Turkmen citizens voted for a new parliament on March 26 in an election dominated by three parties and some independents. However, all of the candidates support Turkmen President Gurbanguly Berdymukhamedov, thus presenting no real opposition.
While the 125-seat Mejlis is merely seen as a rubber-stamping body for the 60-year-old Turkmen leader, some Turkmenistan watchers note that the election may help to pave the way for the president’s son, Serdar Berdymukhammedov, 36, to eventually succeed him. Standing to retain his seat in parliament, Serdar was one of the candidates in the elections. Rumours about Serdar’s potential future as Turkmenistan's president have long been subject to much speculation among political analysts.

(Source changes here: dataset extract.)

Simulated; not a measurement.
{"formula": "P2Se2O9", "space_group": "Cc", "property": "pair of antisites", "of": {"defect": "O and Se on each other's sites", "charge": 0}, "method": {"name": "r²SCAN supercell, relaxed in a fixed cell", "program": "dft", "known_error": "It wasn't checked against measurement; in our tests larger cells changed it by up to 0.52 eV, and may change it by more where the two atoms aren't neighbours or leave their sites."}, "notes": ["Only the neutral defect was calculated, though in a crystal with a gap a charged one may cost less.", "An element's sites are numbered in the order in which the structure lists them.", "The remaining notes are on the crystal's structure and ground state.", "The gap in r²SCAN is typically 20 to 30% too narrow, by our tests."], "values": {"energy_to_exchange_two_nearby_atoms_eV": null}, "structure": {"cell": {"a": 5.175, "b": 13.237, "c": 9.312, "beta": 103.19}, "sites": [["P", "4a", 0, 0.0973, 0], ["P", "4a", 0.066, 0.1876, 0.5842], ["Se", "4a", 0.0278, 0.4627, 0.0449], ["Se", "4a", 0.2495, 0.1985, 0.2936], ["O", "4a", 0.01, 0.204, 0.9454], ["O", "4a", 0.0151, 0.1863, 0.4085], ["O", "4a", 0.0384, 0.2922, 0.6418], ["O", "4a", 0.0669, 0.0952, 0.1736], ["O", "4a", 0.1979, 0.027, 0.947], ["O", "4a", 0.2181, 0.4466, 0.4419], ["O", "4a", 0.3513, 0.1473, 0.6399], ["O", "4a", 0.3644, 0.3861, 0.1244], ["O", "4a", 0.4888, 0.1071, 0.3776]], "relaxed_in": "r²SCAN", "starting_structure": "a guess, made by putting other elements into another crystal's structure, and relaxing or resizing it with learned potentials"}, "ground_state": {"method": "r²SCAN", "program": "dft", "energy_above_hull_meV_per_atom": 36, "magnetic_order": "none"}, "notes_on_the_results": {"notes": ["Its energy isn't settled. One O lies 5.8 Å away, about as far as the supercell reaches, yet its bond to one Se, which is 4.2 Å from the defect, goes from 1.78 to 2.27 Å. So the distortion may be that of the defect and its copies together, and a lone one's may differ. In a supercell of 78 atoms that repeats every 10.2 Å, the calculation gave 1.17 eV for the exchange of O5–Se1 (1.94 Å). A lone swap's energy in this crystal may be very different, so nothing here counts as a value. O6–Se1 (1.94 Å), O7–Se1 (2.03 Å), O8–Se1 (2.01 Å), O9–Se1 (1.78 Å), O9–Se2 (1.78 Å), O2–Se2 (1.80 Å) and O1–Se2 (2.15 Å) don't count, since on relaxing one of the two atoms goes back to its own site. But the exchange of O6–Se1 (1.94 Å) then leaves another defect, with an atom of P 0.9 Å from the nearest P site. That takes only about 0.7 eV, on the relaxation's k-points and with no further check, so the crystal may disorder more easily than its swap suggests."]}, "run_times": {"this_property": ["The learned potential PET-OMat, relaxations of a supercell with an antisite pair, 2 runs (78 atoms): 3.0 min (21 defect positions) and 3.5 min (12 defect positions) on 16 vCPUs (AMD EPYC).", "r²SCAN relaxation in a fixed cell, 16 runs (78 atoms, 9 k-points): from 32 s (9 steps) to 3.3 min (41 steps) on 16 vCPUs, summing to 25 min.", "r²SCAN single point, 30 runs (78 atoms): from 23 s to 94 s (both of those: 9 k-points, spin-polarised) on 16 vCPUs, summing to 20 min.", "r²SCAN single point, 2 runs (26 atoms): 22 s (27 k-points) and 24 s (48 k-points) on 4 vCPUs (Intel Xeon).", "Together these used 14 vCPU-hours.", "Its runs, timed or not, include those on the perfect crystal."]}}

The national elections committee reported turnout as exceeding 85%. Voters at polling stations were greeted with national music, dance shows, and snacks. The election results are expected to be announced within three days.
Serdar has headed a parliamentary committee on legal affairs since March 2017 after becoming a lawmaker last November. His recent meeting with Kazakh President Nursultan Nazarbayev at a rare summit of Central Asian leaders - his father was away on visits to Kuwait and the United Arab Emirates (UAE) attempting to raise investment for Turkmenistan, currently in the midst of an economic crisis - provided more evidence that this eventuality will occur.

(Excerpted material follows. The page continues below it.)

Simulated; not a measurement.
{"formula": "V4MnRu", "space_group": "Cmmm", "property": "magnetocrystalline anisotropy and orbital moments", "method": {"name": "r²SCAN with spin–orbit coupling, by second variation with a local stand-in for r²SCAN's exchange–correlation kernel in the spins' response", "program": "dft", "known_error": "On 20 ferromagnetic metals in our tests, given their measured structures and orders, it had the measured easy direction for 15 and the anisotropy constant within a factor of two for 10, but another order can reverse its sign."}, "notes": ["Orbital moments are means over a site's atoms, within atomic spheres, in second variation, and positive where parallel to the atom's spin.", "The finest k-mesh has 2,592 points, with 94 empty bands and a smearing of 0.1 eV.", "The anisotropy is for 0 K, and includes the dipolar energy. We haven't tested the orbital moments against measurements.", "The remaining notes are on the crystal's structure and ground state.", "r²SCAN can give a metal moments that are too large, or that the real one lacks, and can choose the wrong order."], "values": {"anisotropy_constant_MJ_per_m3": 0.19, "anisotropy_energy_meV_per_magnetic_atom": 0.018, "easy_axis": "b", "direction_is_clear_of_the_k_point_error": true, "orbital_moments_μB": {"spins along b": {"V1": -0.014, "V2": -0.014, "Mn": 0.009, "Ru": 0.012}, "spins along c": {"V1": -0.013, "V2": -0.013, "Mn": 0.005, "Ru": 0.011}}}, "structure": {"cell": {"a": 4.173, "b": 8.96, "c": 4.163}, "sites": [["V", "4i", 0, 0.3331, 0], ["V", "4j", 0, 0.1646, 0.5], ["Mn", "2a", 0, 0, 0], ["Ru", "2c", 0.5, 0, 0.5]], "relaxed_in": "r²SCAN", "starting_structure": "a calculated one from the Alexandria database"}, "ground_state": {"method": "r²SCAN", "program": "dft", "energy_above_hull_meV_per_atom": 42, "magnetic_order": "antiferromagnetic"}, "notes_on_the_results": {"notes": ["In the calculated order, spins are opposed in all of the Mn–V2 pairs at 2.55 Å and in all of the V1–V1 pairs at 2.56 Å. An element's sites are numbered as they come in the structure. The real crystal's pattern can be another.", "Spin–orbit coupling is added to the collinear state by second variation. In r²SCAN the spin moments within atomic spheres are V1 ±0.78, V2 ±0.82, Mn ±1.88, Ru ±0.34 μB. The magnetic atoms are taken to be those of V1, V2 and Mn.", "The easiest direction is b. Spins along c cost 0.0181 meV per magnetic atom more, and along a, the hardest, 0.0186. The barrier between the first two is K = 0.186 MJ/m³, to within about 0.013 from the k-points and their smearing.", "In meV per magnetic atom, the energy along c less that along b is made of +0.0179 from spin–orbit coupling in second variation and +0.0002 from the dipolar fields of every atom's moment (without a sample's shape). Half the change in each element's spin–orbit energy is V +0.0120, Mn +0.0017, Ru +0.0043. That splits what two elements cause together equally between them, and would add up to the first part if second order were exact."]}, "run_times": {"this_property": ["r²SCAN single point with force-theorem magnetic anisotropy, 2 runs (12 atoms, 324 k-points, spin-polarised): 69 s and 8.1 min (2,592-point k-mesh for the non-self-consistent bands) on 16 vCPUs (Intel Xeon).", "pymatgen, Ewald sums of magnetic dipoles: 2 s on 4 vCPUs (AMD EPYC).", "Together these used 2.5 vCPU-hours."]}}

Prior to meeting with Serdar, Nazarbayev met with the leaders of each Central Asian country who attended the event. Considering that the official representative assigned to the event in place of the Turkmen president was the Turkmen parliament;s chairwoman Akja Nurberdyeva, Nazarbayev’s decision to meet with Berdymuhamedov’s son instead of Nurberdyeva might underline the scenario of Serdar being groomed to succeed his father, commonly referred to as Arkadag, or “protector” and officially described as overseeing an era of “might and happiness”. Little is publicly known about Serdar, but it is established that he trained as an agricultural engineer and later studied diplomacy in Russia and Switzerland.
In January, the Washington-based Freedom House NGO assessed Turkmenistan as among the 12 “worst of the worst countries” for political freedom and civil liberties. None of the country’s previous elections have been deemed free or fair by Western monitors and Gurbanguly Berdymukhammedov, who has run the former Soviet Republic since 2007 while tolerating no dissent, won his third presidential term in February last year with 97% of the vote.

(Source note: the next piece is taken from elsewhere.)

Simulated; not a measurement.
{"formula": "Hf3Ni4Bi4", "space_group": "I-42m", "property": "elastic stiffness", "method": {"name": "r²SCAN, from the stresses under strains of about 1% with the atoms relaxed, at 0 K", "program": "dft", "known_error": "In our tests of r²SCAN on semiconductors and insulators without moments, the bulk modulus was typically 6% from the measured one (167 crystals), and the shear modulus 4%, mostly too high (57)."}, "notes": ["The constants are the independent ones, in Voigt's notation, with x along a and y in the plane of a and b.", "The first three moduli are a polycrystal's, as Hill's means of Reuss's and Voigt's bounds, and they give the sound speeds and the Debye temperature. The hydrostatic bulk modulus is a single crystal's, in the limit of zero pressure. The minimum conductivity is Cahill's estimate of what vibrations alone would carry in the same solid fully disordered, at high temperature, and isn't the crystal's.", "An elastically stable crystal can still have unstable vibrations.", "The values leave out spin–orbit coupling.", "The remaining notes are on the crystal's structure and ground state.", "Without spin–orbit coupling, the gap in r²SCAN of a compound of Pb, Bi or Po can be far wider than the real one, as it is in PbTe and Bi₂Te₃."], "values": {"bulk_modulus_GPa": 108, "shear_modulus_GPa": 59.8, "young_modulus_GPa": 151, "poisson_ratio": 0.27, "elastically_stable": true, "elastic_constants_GPa": {"C11": 195, "C12": 65.5, "C13": 64.8, "C33": 189, "C44": 55.5, "C66": 60.9}, "density_g_per_cm3": 11.5, "hydrostatic_bulk_modulus_GPa": 108, "bulk_modulus_bounds_GPa": [108, 108], "shear_modulus_bounds_GPa": [59.7, 60.0], "universal_anisotropy_index": 0.02, "bulk_over_shear_modulus": 1.8, "young_moduli_along_x_y_z_GPa": [162, 162, 157], "linear_compressibilities_along_x_y_z_per_TPa": [3.05, 3.05, 3.2], "longitudinal_sound_speed_km_per_s": 4.04, "transverse_sound_speed_km_per_s": 2.28, "mean_sound_speed_km_per_s": 2.54, "debye_temperature_K": 273, "minimum_lattice_thermal_conductivity_W_per_m_K": 0.63}, "structure": {"cell": {"a": 6.18, "c": 12.161}, "sites": [["Hf", "2a", 0, 0, 0], ["Hf", "4d", 0, 0.5, 0.25], ["Ni", "8i", 0.2339, 0.2339, 0.1305], ["Bi", "4c", 0, 0.5, 0], ["Bi", "4e", 0, 0, 0.2686]], "relaxed_in": "r²SCAN", "starting_structure": "a calculated one from the Open Quantum Materials Database"}, "ground_state": {"method": "r²SCAN", "program": "dft", "energy_above_hull_meV_per_atom": 0, "magnetic_order": "none"}, "run_times": {"this_property": ["r²SCAN relaxation in a fixed cell for the elastic constants, 5 runs (11 atoms, 245 k-points): from 19 s (2 steps) to 50 s (4 steps) on 16 vCPUs (AMD EPYC), summing to 2.8 min."]}}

Most of the candidates in the election represented one of the three registered political parties. These are the Democratic Party of Turkmenistan (DPT, formerly the Communist Party), the Party of Industrialists and Entrepreneurs, founded in 2012, and the Agrarian Party, founded in 2014, and taking part in an election for the first time. A small number of candidates were put forward by public initiative groups.
The parliamentary election took place with no sign that the country of six million’s worsening budget and economic predicament are improving. The budget woes have continuously mounted within recent months with alarm bells sounding over scarce hard currency.
The Turkmen government has adopted multiple desperate measures to rescue the country’s budget including completely suspending Visa cards; ending the era of discounted gas, water and electricity prices for citizens; making contributions to Turkmenistan’s Pension Fund by business owners mandatory from 1 January; and even imposing more fines on car owners and Turkmen fortune tellers, whose occult services are popular in Turkmenistan.
President Berdimuhamedov's trip to the Middle East secured a number of agreements, largely with the UAE. The Kuwait part of the tour did not appear to bear much fruit.
Officially reported Turkmen growth in 2017 stood at 6.5%, although the real state of the Turkmen economy is likely worse than in recent years, as continuous reports about the depleted Turkmen budget have shown. The impact of low oil prices has taken a damaging toll on the monetary value of Turkmenistan's gas and oil exports, while a row over historical debts with Iran shut off one gas export route. That left the country with China as its sole major gas customer via a new pipeline, with Russia having stopped purchases of Turkmen gas in 2016.
A more optimistic assessment of Turkmenistan was lately issued by the International Monetary Fund (IMF). Following an IMF visit to the country at the beginning of March, it said that Turkmen growth was “supported by rising natural gas exports, import substitution, and expansionary credit policies”.